The peri-urban areas of European metropolises offer a diversity of vegetated spaces – forests, agricultural land, abandoned or preserved natural areas – that receive ecological attention from city dwellers. This attention varies locally depending on the socio-economic characteristics of the population and raises the question of ecological inequalities in accessing different types of landscapes. Once the target of a green belt project that was never carried out, the peri-urban areas of the Paris region have undergone different trajectories according to local biophysical, social and political characteristics. This article shows how these characteristics interconnect and explain the ecological enhancement or abandonment of landscapes in a complex urban region using flora as an indicator. To do so, (1) we build a landscape analysis at different scales, (2) we collect botanical data at 252 sites and analyse it through statistical multivariate analysis, and (3) we correlate the plant communities’ spatial distribution to socio-economic contexts and planning projects.

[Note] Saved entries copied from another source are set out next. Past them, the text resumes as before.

Values estimated by a neural network for possibly hypothetical materials (not first-principles results)

Crystal & Theory & Remark & Effective work function (EWF) [eV] \\
\hline
Ti3Mo/HfO2 gate stack & ML-r²SCAN & a learned potential made the glass; this method failed a lab check & 3.59 \\
NiSi3/HfO2 gate stack, with 2 interfacial O atoms per nm² & ML-r²SCAN & a learned potential made the glass; this method failed a lab check & 3.87 \\
IrMn/HfO2 gate stack & ML-r²SCAN & a learned potential made the glass; this method failed a lab check & 4.48 \\
crystalline TiZrC2/HfSiO4 gate stack, with 4.5 interfacial O atoms per nm² & ML-r²SCAN & a learned potential made the glass; this method failed a lab check & 3.82 \\
TaNb/HfO2 gate stack & ML-r²SCAN & a learned potential made the glass; this method failed a lab check & 3.74 \\
crystalline Hf3V/HfSiO4 gate stack & ML-r²SCAN & a learned potential made the glass; this method failed a lab check & 3.92 \\
crystalline W3TiN4/Al2O3 gate stack, with 7 interfacial O atoms per nm² & ML-r²SCAN & a learned potential made the glass; this method failed a lab check & 5.68 \\
Nb3Al/SiO2 gate stack & ML-r²SCAN & a learned potential made the glass; this method failed a lab check & 3.98 \\
crystalline RuTa on amorphous Al2O3 with 7 O/nm² between them & ML-r²SCAN & a learned potential made the glass; this method failed a lab check & 4.71 \\
SiCo/SiO2 gate stack & ML-r²SCAN & a learned potential made the glass; this method failed a lab check & 4.41 \\
crystalline V3TaN4/ZrO2 gate stack, with 7 interfacial O atoms per nm² & ML-r²SCAN & a learned potential made the glass; this method failed a lab check & 5.16 \\
crystalline HfWN2/SiO2 gate stack & ML-r²SCAN & a learned potential made the glass; this method failed a lab check & 4.56 \\
CuTa/Al2O3 gate stack & ML-r²SCAN & a learned potential made the glass; this method failed a lab check & 3.98 \\
crystalline Mo3Mg on amorphous Al2O3 & ML-r²SCAN & a learned potential made the glass; this method failed a lab check & 4.01 \\
LaMo on amorphous Al2O3 with 7 O/nm² between them & ML-r²SCAN & a learned potential made the glass; this method failed a lab check & 3.08 \\
Zr on amorphous Al2O3 with 7 O/nm² between them & ML-r²SCAN & a learned potential made the glass; this method failed a lab check & 3.55 \\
compound; space group; method; VBM depth below vacuum [eV]
Th₂TiN₄(110); Cmce, #64; ML-r²SCAN+rVV10; 4.07
As₂O₅(001); P2₁/c, #14; ML-r2SCAN; 9.17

SrGeN2 (Pbca, No. 61) was studied in ML-DFT-r2SCAN, where its electronic dielectric permittivity εel (r2SCAN meta-GGA) equals 5.17.
Within ML-DFT-r2SCAN, Si24TeSe47 (P1) (remark: without LO-TO splitting) is found to have an ω_max(Γ) of 517 cm⁻¹.
Sc10CoCu3Te2 (P4/mmm, No. 123) was studied in ML-DFT (LDA), where its shear elastic modulus equals 42.7 GPa.
Within ML-r²SCAN+rVV10 with HSE06 band edges, the tetragonal NdOBr(001)/orthorhombic MgB7(001) interface, lattice match 2 (remark: 4f levels left out) is found to have a valence-band edge of the film above that of the substrate of -2.61 eV.
Within ML-r²SCAN+rVV10, Ir3Pt (P4/n) is found to have an estimated band gap Eg of 0.00 eV.
CuIn31Ir32 (P-43m, No. 215) was studied in ML-r²SCAN+rVV10, where its compression modulus equals 194 GPa.
ScNi on Si(111), with segregated Mg was studied in ML-r²SCAN with HSE06 band edges (remark: this method failed a lab check), where its ΦBn equals 0.29 eV.
Within ML-DFT-HSE06, BaCdO2 (110) (Cmcm, No. 63) (from the bulk band edges) is found to have an E_vac − E_VBM of 4.44 eV.
Within ML-r²SCAN with HSE06 band edges, O_P in magnesium silicon diphosphide (MgSiP2) (I-42d, No. 122) (remark: further charges may be stable) is found to have a trap level Et − Ev (+1/0) of 1.11 eV.
Within ML-HSE06 + SOC, Hg0.25Mg0.75Se/Zn0.375Hg0.0625Mg0.5625Se0.8125Te0.1875 on InP(110) (remark: this method failed a lab check) is found to have a conduction-band edge of the second layer above that of the first layer of 0.40 eV.
La4InSb5 (C2/m) was studied in ML-DFT-r2SCAN, where its shear elastic modulus equals 27.4 GPa.
Within ML-r²SCAN+rVV10, Cs3I3Br2Cl4O3 (C2/c, No. 15) is found to have an electron effective mass of 0.94 m_0.
ZrTiCSb (P-6m2, No. 187) was studied in ML-DFT-r2SCAN, where its compression modulus equals 145 GPa.
Within ML-DFT-r2SCAN, Sr5Ti3Os2W5N20 (P21/m) is found to have a mh* of 3.3 m_0.
Within ML-DFT-r2SCAN, SnFe(PO)(CP)5 (I4mm, No. 107) is found to have a mh* of 1.94 m_0.
Sr2YTaSi2O10 (P-1, No. 2) was studied in ML-DFT-HSE06, where its high-frequency dielectric constant ε∞ equals 3.22.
Approximate values from a learned model for real and hypothetical materials:

When NaTmHfO4 in Pnma, No. 62 is calculated with ML-r2SCAN, the max. polar LO freq. is 741 cm^-1. When Ba2SnS3F2 in Pnma is calculated with ML-r2SCAN and r2SCAN+rVV10, the max. polar LO freq. is 412 cm^-1. We ran ML-r2SCAN+rVV10 and r2SCAN on Ga2GeAs2 in Imm2, No. 44 and found that its max. polar LO freq. is 296 cm^-1. We ran ML-r2SCAN+rVV10 and r2SCAN on LaYSe3 in Pnma, No. 62 and found that its max. polar LO freq. is 241 cm^-1. We ran ML-r2SCAN on Sr2Zn2As3 in C2/m, No. 12 and found that its max. polar LO freq. is 235 cm^-1. When AgLuS2 in P21, No. 4 is calculated with ML-r2SCAN, the max. polar LO freq. is 326 cm^-1. When Sc2Si4CN6 in Immm, No. 71 is calculated with ML-r2SCAN, the max. polar LO freq. is 1084 cm^-1. When Ba5Na3PaBSb7 in P-4m2, No. 115 is calculated with ML-r2SCAN+rVV10 and r2SCAN, the max. polar LO freq. is 474 cm^-1. We ran ML-r2SCAN on KInO2 in Pbcm and found that its max. polar LO freq. is 584 cm^-1. We ran ML-r2SCAN on BeAgScSe3 in P21/m, No. 11 and found that its max. polar LO freq. is 507 cm^-1. When Cs6Fe4Sn2Te2S9 in Pnma, No. 62 is calculated with ML-r2SCAN and HSE06, the max. polar LO freq. is 384 cm^-1. When Ba4BeCuTe6 in Pnma, No. 62 is calculated with ML-r2SCAN and HSE06, the max. polar LO freq. is 430 cm^-1. When Sb4Te3S3 in P21/m, No. 11 is calculated with ML-r2SCAN and r2SCAN+rVV10, the max. polar LO freq. is 304 cm^-1. When Li3AgGeO4 in Pnma, No. 62 is calculated with ML-r2SCAN, the max. polar LO freq. is 817 cm^-1. We ran ML-r2SCAN and r2SCAN+rVV10 on LaCe2YSc2Te9 in P-42m, No. 111 and found that its max. polar LO freq. is 224 cm^-1. We ran ML-r2SCAN and r2SCAN+rVV10 on MgBeSe2 in Pmn21 and found that its max. polar LO freq. is 527 cm^-1.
Estimates, from a fitted model

For each compound: ML-estimated volume per atom [Å³/atom]; ML-estimated shear modulus [GPa]; ML-estimated Debye temperature [K]; ML-estimated bulk modulus K [GPa]
DyTm₂Cd₃Pb₂F₈ | 18.07 24 208 57
Pr₃Cr₄F | 20.5 26 233 62
F₆LiMnSn [P4₂nm] | 12.84 24 339 54
Nd2W3H2Se2O17 | 13.22 30 298 75
FFeO₄RbS | 14.65 24 347 44
CaDyCo₂O₅ | 11.18 71 420 140
LaH2ClO2 | 13.40 27 342 56
SmAu₂Ge₂ | 19.62 32 217 100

The results show that the socio-political dimension is decisive for understanding how and why vegetated areas are enhanced or abandoned and helps to correlate ecological preservation and socio-economic contexts locally. Flora reflects these dynamics: the type of management of forest or arable lands, as well as a mixed deprivation/luxury effect on flora. Peri-urban vegetated landscapes are a target for local political projects that may lessen environmental inequalities, or conversely and more insidiously, may perpetuate them.